ILB: "I never was much good at maths, but that doesn't take a genius to work it out."

Tuesday, 7 April 2009

I've Got Wood

I absolutely love The Woodcraft Folk. For those of you who don't know who we are: you're idiots. The Folk are the antithesis to everything that's wrong with the God-fearing, military-based anti-homosexual Scouts - holding meetings in a circle, promoting all races, creeds and skins (as well as sexualities and even hair colours), singing songs around campfires in a rabble (rather than rows) about whatever-takes-your-fancy, breaking out the alcohol and in some cases drugs, and occasionally reporting back to General Council - most of whom are under 18.

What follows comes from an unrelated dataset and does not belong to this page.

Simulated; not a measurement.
{"material": "R-3c GaF₃(01-12) on R-3 MgTiO₃(01-12)", "family": "junctions of semiconductors and insulators", "design": {"substrate": "MgTiO3", "film": "GaF3", "fit": 1}, "method": "One abrupt interface between two stoichiometric slabs in vacuum, at 0 K, with the film strained to the substrate. Indices are on the axes of each space group's standard setting. Each crystal was relaxed beforehand in r²SCAN+rVV10 in VASP. The learned potential PET-MAD ranked its faces and endings, and with D3 chose the arrangement, and but for magnetic metals and some other magnets set the film's thinning and inner displacements and each slab's far face, which DFT holds as they are. r²SCAN+rVV10 in our DFT code (PAW, 480 eV, dipole correction) relaxed up to 6 Å on each side of the interface, and the same atoms of each slab alone, for up to three pairs of endings. The values are those of the pair with the highest work of separation less the cost of its two cuts, which is the potential's less what the bare slabs gain in DFT. Band edges are those of the unstrained bulk crystals in HSE06, plus any spin–orbit shift from r²SCAN in VASP, lined up by the atoms' potentials in each slab's middle, and followed to the interface along any field there.", "check_against_measurements": {"summary": "The valence offsets were compared with published measurements on 103 pairs, whatever face was measured, and the conduction offsets on 40, many of them derived from measured gaps. They were 0.91 and 0.93 eV off (root mean square). Half of the valence offsets were within 0.38 eV, but 19 missed by over 1 eV, and the worst by 3.9 eV. Sorted afterwards, those with a face that is said to be made neutral by a partly filled plane, or with a warning of a field, did no better than predicting no change, and those with a gap of over 6 eV were about 1.2 eV off. The work and the dipole are unchecked. About a fifth of the library was added after this comparison: most of its magnets, ordered alloys and semimetals, every crystal of over 24 atoms, and those with Pr, Nd or a noble gas.", "properties": {"valence offset": {"bar": "missed, with a mean error in a change of 0.92 eV, against a bar of 0.35 and 1.76 for predicting no change", "least_change_taken_as_resolved": "0.95 eV"}, "conduction offset": {"bar": "missed, with a mean error in a change of 0.70 eV, against a bar of 0.35 and 1.42 for predicting no change", "least_change_taken_as_resolved": "0.95 eV"}}}, "known_limit": "Our DFT code often warns that a k-mesh, which is shifted off Γ, lacks the crystal's symmetry. For 107 bulk crystals with that warning, the HSE06 gaps were within 0.1 eV of VASP's. Its effect on the slabs is untested.", "warnings": ["Nothing tests how far the two crystals would react in time, or whether this interface could be grown. Other faces, endings or oxygen contents can give very different values."], "caution": "Some of these results are doubtful; see the notes after them.", "substrate": {"formula": "MgTiO3", "space_group": "R-3", "lattice_lengths_A": [5.045, 5.045, 13.805], "face": "(01-12)", "cells_in_the_ending": 1, "outer_planes_before_relaxing": "O₂, MgTi at 0.4 Å, O₂ at 1.2 Å, MgTiO at 2.1 Å", "on_the_relaxed_bare_face": "each element's outermost atom lies at a depth of 0.0 Å for O, 0.4 Å for Mg and 0.5 Å for Ti", "hse06_gap_eV": 5.27, "r2scan_rvv10_gap_without_spin_orbit_coupling_eV": 4.02, "spin_orbit_coupling_included": false, "bare_ionisation_energy_eV": 7.65, "bare_electron_affinity_eV": 2.38}, "film": {"formula": "GaF3", "space_group": "R-3c", "lattice_lengths_A": [4.829, 4.829, 13.186], "face": "(01-12)", "cells_in_the_ending": 1, "outer_planes_before_relaxing": "F, F₂ at 1.3 Å, Ga₂ at 1.8 Å, F₂ at 2.2 Å (the cut goes through a plane of F₂, and leaves it partly filled, with F)", "on_the_relaxed_bare_face": "each element's outermost atom lies at a depth of 0.0 Å for F and 1.6 Å for Ga", "note": "The lattice lengths are the unstrained crystal's, and the bare levels the strained film's.", "hse06_gap_eV": 7.76, "r2scan_rvv10_gap_without_spin_orbit_coupling_eV": 6.19, "spin_orbit_coupling_included": true, "bare_ionisation_energy_eV": 13.1, "bare_electron_affinity_eV": 5.34}, "fit": "1 cell of GaF₃(01-12) on 1 of MgTiO₃(01-12), with [2-1-10] along [2-1-10], in 27.5 Å² and 98 atoms; the film is strained by +4.6% and +4.5% in the plane and +0.0% along its normal", "values": {"valence_offset_eV": -2.69, "conduction_offset_eV": -0.19, "work_of_separation_J_per_m2": 1.59, "shortest_distance_across_A": 1.89, "interface_dipole_eV": 2.76, "alignment": "staggered (type II), with the lower conduction edge in GaF₃ and the higher valence edge in MgTiO₃"}, "standard_errors": {}, "definitions": {"valence_offset_eV": "The film's valence edge less the substrate's.", "conduction_offset_eV": "The film's conduction edge less the substrate's.", "work_of_separation_J_per_m2": "The energy to part the interface into two relaxed slabs, with the film still strained.", "shortest_distance_across_A": "The shortest distance between an atom of the substrate and one of the film.", "interface_dipole_eV": "How far joining raises the film's levels against the substrate's, from where a common vacuum level puts them."}, "search": ["the learned potential PET-MAD, with D3's dispersion, relaxed 32 placings, and has a work of separation of 1.67 J/m² for this one", "MgTiO₃ ends, before relaxing and in one cell of its face, in O₂, MgTi at 0.4 Å, O₂ at 1.2 Å, MgTiO at 2.1 Å", "GaF₃ ends, before relaxing and in one cell of its face, in F, F₂ at 1.3 Å, Ga₂ at 1.8 Å, F₂ at 2.2 Å (the cut goes through a plane of F₂, and leaves it partly filled, with F)"], "other_endings": [], "bonding": "shortest distance across 1.89 Å (Ga–O, the film's atom first); contacts within 1.17 times their covalent radii and 0.7 Å of both atoms' shortest: Ga–O 3.6 per nm² at 1.89 Å, F–Ti 3.6 per nm² at 1.94 Å, F–Mg 3.6 per nm² at 2.16 Å", "structure": {"cell_A": [[5.045, 0.0, 0.0], [0.0, 5.446, 0.0], [0.0, 0.0, 53.76]], "symbols": "O O Ti Mg O O Mg Ti O O O O Ti Mg O O Mg Ti O O O O Ti Mg O O Mg Ti O O O O Ti Mg O O Mg Ti O O O O Ti Mg O O Mg Ti O O F F F Ga Ga F F F F F F Ga Ga F F F F F F Ga Ga F F F F F F Ga Ga F F F F F F Ga Ga F F F F F F Ga Ga F F F", "substrate_atoms": 50, "positions_from_the_learned_potential_A": [[4.34, 3.89, 7.29], [3.44, 1.09, 7.42], [4.86, 0.08, 7.82], [2.65, 2.95, 7.72], [1.06, 1.64, 8.29], [1.58, 4.52, 8.44], [0.07, 3.15, 9.18], [2.42, 0.56, 9.17], [4.2, 5.25, 9.54], [3.24, 2.48, 9.66], [1.81, 0.66, 10.92], [0.85, 3.35, 11.06], [2.54, 2.6, 11.36], [5.04, 5.29, 11.38], [3.51, 4.0, 12.1], [4.06, 1.43, 12.18], [2.52, 0.13, 12.91], [5.04, 2.84, 12.91], [1.68, 2.08, 13.2], [0.7, 4.78, 13.32], [4.35, 2.99, 14.64], [3.36, 0.24, 14.76], [0.0, 4.92, 15.05], [2.52, 2.19, 15.05], [0.98, 0.89, 15.78], [1.54, 3.77, 15.87], [0.0, 2.47, 16.6], [2.52, 5.18, 16.61], [4.2, 4.41, 16.89], [3.22, 1.67, 17.01], [1.83, 5.33, 18.33], [0.84, 2.58, 18.45], [2.52, 1.81, 18.74], [5.04, 4.52, 18.74], [3.5, 3.22, 19.47], [4.05, 0.66, 19.56], [2.55, 4.81, 20.32], [5.03, 2.07, 20.31], [1.67, 1.28, 20.56], [0.7, 4.01, 20.72], [4.34, 2.17, 21.99], [3.4, 4.98, 22.24], [0.16, 4.08, 22.51], [2.48, 1.44, 22.36], [1.03, 0.13, 23.29], [1.57, 2.99, 23.16], [5.04, 1.64, 24.22], [2.74, 4.46, 23.96], [4.19, 3.46, 24.15], [3.33, 0.57, 24.95], [3.2, 4.47, 46.47], [0.21, 3.33, 45.08], [4.95, 0.67, 45.13], [3.76, 4.57, 44.83], [1.19, 1.86, 44.52], [2.34, 0.42, 44.34], [2.66, 2.98, 44.3], [0.5, 1.91, 42.81], [4.22, 4.65, 42.96], [2.62, 0.85, 41.51], [2.21, 3.57, 41.52], [1.16, 2.01, 41.07], [3.68, 4.74, 41.13], [4.7, 3.15, 40.69], [0.13, 0.43, 40.68], [3.04, 4.91, 39.34], [1.77, 2.19, 39.34], [0.13, 3.97, 38.0], [4.69, 1.24, 37.99], [3.67, 5.11, 37.58], [1.15, 2.39, 37.57], [2.17, 0.81, 37.16], [2.65, 3.53, 37.15], [0.52, 2.57, 35.81], [4.29, 5.29, 35.81], [2.65, 1.62, 34.47], [2.17, 4.34, 34.46], [1.15, 2.76, 34.05], [3.67, 0.04, 34.04], [4.7, 3.91, 33.63], [0.13, 1.19, 33.61], [3.04, 0.22, 32.27], [1.77, 2.95, 32.28], [0.13, 4.73, 30.94], [4.69, 2.0, 30.93], [3.67, 0.42, 30.49], [1.15, 3.14, 30.56], [2.19, 1.57, 30.11], [2.62, 4.29, 30.09], [0.49, 3.13, 28.8], [4.2, 0.62, 28.66], [2.61, 2.22, 27.29], [2.09, 5.01, 27.52], [1.11, 3.4, 27.12], [3.55, 0.6, 26.84], [4.63, 4.45, 26.75], [0.16, 1.82, 26.33], [1.7, 3.77, 25.44]], "relaxed_positions_A": [[4.34, 3.89, 7.29], [3.44, 1.09, 7.42], [4.86, 0.08, 7.82], [2.65, 2.95, 7.72], [1.06, 1.64, 8.29], [1.58, 4.52, 8.44], [0.07, 3.15, 9.18], [2.42, 0.56, 9.17], [4.2, 5.25, 9.54], [3.24, 2.48, 9.66], [1.81, 0.66, 10.92], [0.85, 3.35, 11.06], [2.54, 2.6, 11.36], [5.04, 5.29, 11.38], [3.51, 4.0, 12.1], [4.06, 1.43, 12.18], [2.52, 0.13, 12.91], [5.04, 2.84, 12.91], [1.68, 2.08, 13.2], [0.7, 4.78, 13.32], [4.35, 2.99, 14.64], [3.36, 0.24, 14.76], [0.0, 4.92, 15.05], [2.52, 2.19, 15.05], [0.98, 0.89, 15.78], [1.54, 3.77, 15.87], [0.0, 2.47, 16.6], [2.52, 5.18, 16.61], [4.2, 4.41, 16.89], [3.22, 1.67, 17.01], [1.83, 5.33, 18.33], [0.84, 2.58, 18.45], [2.52, 1.81, 18.74], [5.04, 4.52, 18.74], [3.5, 3.22, 19.49], [4.05, 0.65, 19.57], [2.55, 4.81, 20.31], [5.03, 2.07, 20.31], [1.67, 1.29, 20.57], [0.7, 4.01, 20.73], [4.35, 2.17, 22.01], [3.41, 4.98, 22.25], [0.16, 4.09, 22.52], [2.49, 1.45, 22.36], [1.03, 0.13, 23.3], [1.59, 2.99, 23.18], [5.04, 1.65, 24.21], [2.74, 4.46, 23.95], [4.2, 3.47, 24.17], [3.34, 0.58, 24.96], [3.2, 4.48, 46.48], [0.21, 3.34, 45.09], [4.95, 0.68, 45.14], [3.76, 4.57, 44.83], [1.19, 1.87, 44.52], [2.34, 0.42, 44.35], [2.66, 2.98, 44.31], [0.5, 1.92, 42.82], [4.22, 4.65, 42.97], [2.62, 0.86, 41.52], [2.21, 3.58, 41.52], [1.16, 2.02, 41.08], [3.68, 4.74, 41.14], [4.7, 3.16, 40.7], [0.13, 0.44, 40.69], [3.04, 4.92, 39.35], [1.77, 2.2, 39.35], [0.13, 3.97, 38.01], [4.69, 1.25, 38.0], [3.67, 5.11, 37.59], [1.15, 2.39, 37.58], [2.17, 0.81, 37.17], [2.65, 3.54, 37.15], [0.52, 2.57, 35.81], [4.29, 5.3, 35.82], [2.65, 1.63, 34.48], [2.17, 4.35, 34.47], [1.15, 2.77, 34.05], [3.67, 0.05, 34.05], [4.7, 3.91, 33.63], [0.13, 1.2, 33.62], [3.04, 0.23, 32.28], [1.77, 2.95, 32.29], [0.13, 4.73, 30.95], [4.69, 2.01, 30.94], [3.67, 0.43, 30.49], [1.15, 3.14, 30.56], [2.18, 1.58, 30.14], [2.62, 4.29, 30.13], [0.5, 3.15, 28.82], [4.19, 0.63, 28.68], [2.6, 2.22, 27.29], [2.1, 5.02, 27.54], [1.12, 3.41, 27.12], [3.55, 0.61, 26.83], [4.63, 4.47, 26.78], [0.15, 1.84, 26.36], [1.71, 3.78, 25.45]], "largest_force_eV_per_A": 0.075}, "notes_on_the_results": {"warnings": ["GaF₃'s bare levels, and so the dipole, are those of its partly filled plane, and may be far from a real surface's. So may the line-up, where the crystals hardly bond.", "The calculated cell of GaF₃ differs in shape from its measured one by over 5%, so the fit and the strains may not be the real crystal's."]}, "run_times": ["structure search with the learned potential PET-MAD and D3 (98 atoms): 300 s on 16 vCPUs (AMD EPYC).", "r²SCAN+rVV10 potentials and edges of a bulk crystal in our DFT code, 2 runs (8 to 10 atoms): 5 to 7 s each on 16 vCPUs (AMD EPYC).", "HSE06 band edges of a bulk crystal in our DFT code, 2 runs (8 to 10 atoms): 7 to 15 s each on 16 vCPUs (AMD EPYC, Intel Xeon).", "r²SCAN+rVV10 relaxation of a slab in our DFT code, 3 runs (48 to 98 atoms): 38 to 362 s each on 16 vCPUs (Intel Xeon).", "r²SCAN+rVV10 single point of a slab in our DFT code, 3 runs (48 to 98 atoms): 19 to 71 s each on 16 vCPUs (Intel Xeon)."]}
0.6667, 1.0, 0.461], ["Si", 0.8333, 0.3333, 0.461], ["Si", 0.0, 0.6667, 0.461], ["Si", 0.0, 0.1667, 0.461], ["C", 0.1667, 0.6667, 0.448], ["C", 0.3333, 0.0, 0.448], ["C", 0.1667, 0.1667, 0.448], ["C", 0.3333, 0.5, 0.448], ["C", 0.5, 0.8333, 0.448], ["C", 0.5, 0.3333, 0.448], ["C", 0.6667, 0.6667, 0.448], ["C", 0.8333, 0.0, 0.448], ["C", 0.6667, 0.1667, 0.448], ["C", 0.8333, 0.5, 0.448], ["C", 0.0, 0.8333, 0.448], ["C", 0.0, 0.3333, 0.448], ["Si", 0.1667, 0.6667, 0.4091], ["Si", 0.3333, 0.0, 0.4091], ["Si", 0.1667, 0.1667, 0.4091], ["Si", 0.3333, 0.5, 0.4091], ["Si", 0.5, 0.8333, 0.4091], ["Si", 0.5, 0.3333, 0.4091], ["Si", 0.6667, 0.6667, 0.4091], ["Si", 0.8333, 0.0, 0.4091], ["Si", 0.6667, 0.1667, 0.4091], ["Si", 0.8333, 0.5, 0.4091], ["Si", 0.0, 0.8333, 0.4091], ["Si", 0.0, 0.3333, 0.4091], ["C", 1.0, 0.5, 0.3963], ["C", 0.1667, 0.8333, 0.3963], ["C", 0.0, 0.0, 0.3963], ["C", 0.1667, 0.3333, 0.3963], ["C", 0.3333, 0.6667, 0.3963], ["C", 0.3333, 0.1667, 0.3963], ["C", 0.5, 0.5, 0.3963], ["C", 0.6667, 0.8333, 0.3963], ["C", 0.5, 1.0, 0.3963], ["C", 0.6667, 0.3333, 0.3963], ["C", 0.8333, 0.6667, 0.3963], ["C", 0.8333, 0.1667, 0.3963], ["Si", 1.0, 0.5, 0.3572], ["Si", 0.1667, 0.8333, 0.3572], ["Si", 0.0, 0.0, 0.3572], ["Si", 0.1667, 0.3333, 0.3572], ["Si", 0.3333, 0.6667, 0.3572], ["Si", 0.3333, 0.1667, 0.3572], ["Si", 0.5, 0.5, 0.3572], ["Si", 0.6667, 0.8333, 0.3572], ["Si", 0.5, 1.0, 0.3572], ["Si", 0.6667, 0.3333, 0.3572], ["Si", 0.8333, 0.6667, 0.3572], ["Si", 0.8333, 0.1667, 0.3572], ["C", 0.1667, 0.6667, 0.3442], ["C", 0.3333, 0.0, 0.3442], ["C", 0.1667, 0.1667, 0.3442], ["C", 0.3333, 0.5, 0.3442], ["C", 0.5, 0.8333, 0.3442], ["C", 0.5, 0.3333, 0.3442], ["C", 0.6667, 0.6667, 0.3442], ["C", 0.8333, 0.0, 0.3442], ["C", 0.6667, 0.1667, 0.3442], ["C", 0.8333, 0.5, 0.3442], ["C", 0.0, 0.8333, 0.3442], ["C", 0.0, 0.3333,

And we're not that obscure, either. There are hundreds of Woodcraft groups all around the country, with international ties to the IFM and other youth-empowering, politically-left organisations. I've been brought up on a diet of Woodcraft, so much so that if you were to cut me in half, I'd have red, yellow and green blood (just don't try it). At the age of 24, I'm pretty much too old to be that involved in the Folk too much any more - short of becoming a leader and I decided some time ago I didn't want to do that - but I'm still a full member in that curious distinction known as "Kinsfolk" (aka. lazy full members) - and I'm proud of that.

But where does the sex come into this entry? Well, from the age of 16 to 21 (well, 20 actually, as you leave at 21) a lot of young people are rather confused as to what they are, so Woodcraft made it easier for them in one aspect and introduced the concept of "District Fellows"... abbreviated, of course, to DFs. As a semi-autonomous, politically active and very high-powered section of the Folk, DFs kept a lot of Folk stable, and somewhat comforted in the fact that, whoever you were, you were still a DF. Damn near got me through university single-handed, that thought - so when DF camps were mentioned, my interest was peaked.

DF Kamp (we were so cool, we even spelled kamp with a K) comprised, essentially, a load of young hippies self-organising a camp, so of course there was sex. In fact, I'd go so far as to say that, in terms of discussing sex, the DFs are the least inhibited group of people I've ever met. Nary a night (characterised in no uncertain terms by dancing crazy-crazy to tunes from a clapped-out-but-serviceable DJ system in a huge mess tent, or the biggest room in wherever we were staying) passed without at least one person pulling another person, and which would end with various couples sloping off to make love in a bedroom (or a tent, or the attic or bathroom or wherever they could find). Bizarre relationships would form and break, people would kiss for the sake of it and it was just a given that they would, x would have sex with y and then next day we'd all sit down and discuss how to raise money for the Palestinians.

It was all wonderfully surreal, these times of my life where we'd shine a light on a tent and see shapes sheepishly moving inside it, or I'd walk into a room and find my mate holding onto a pipe to stop himself from falling over laughing when he found a couple in a sleeping bag in the middle of a public dormitory, or when we auctioned off the DF Committee to raise cash for the tsunami victims, which ended with lesbian kisses (although Glod knows exactly how...). And, although I never actually had sex with anyone from Woodcraft,* I certainly made it happen, slyly manipulating people into couples at certain points, using my ILB hugs to make people feel comforted, and even crying over my mate's shoulder when everyone was pairing up but me.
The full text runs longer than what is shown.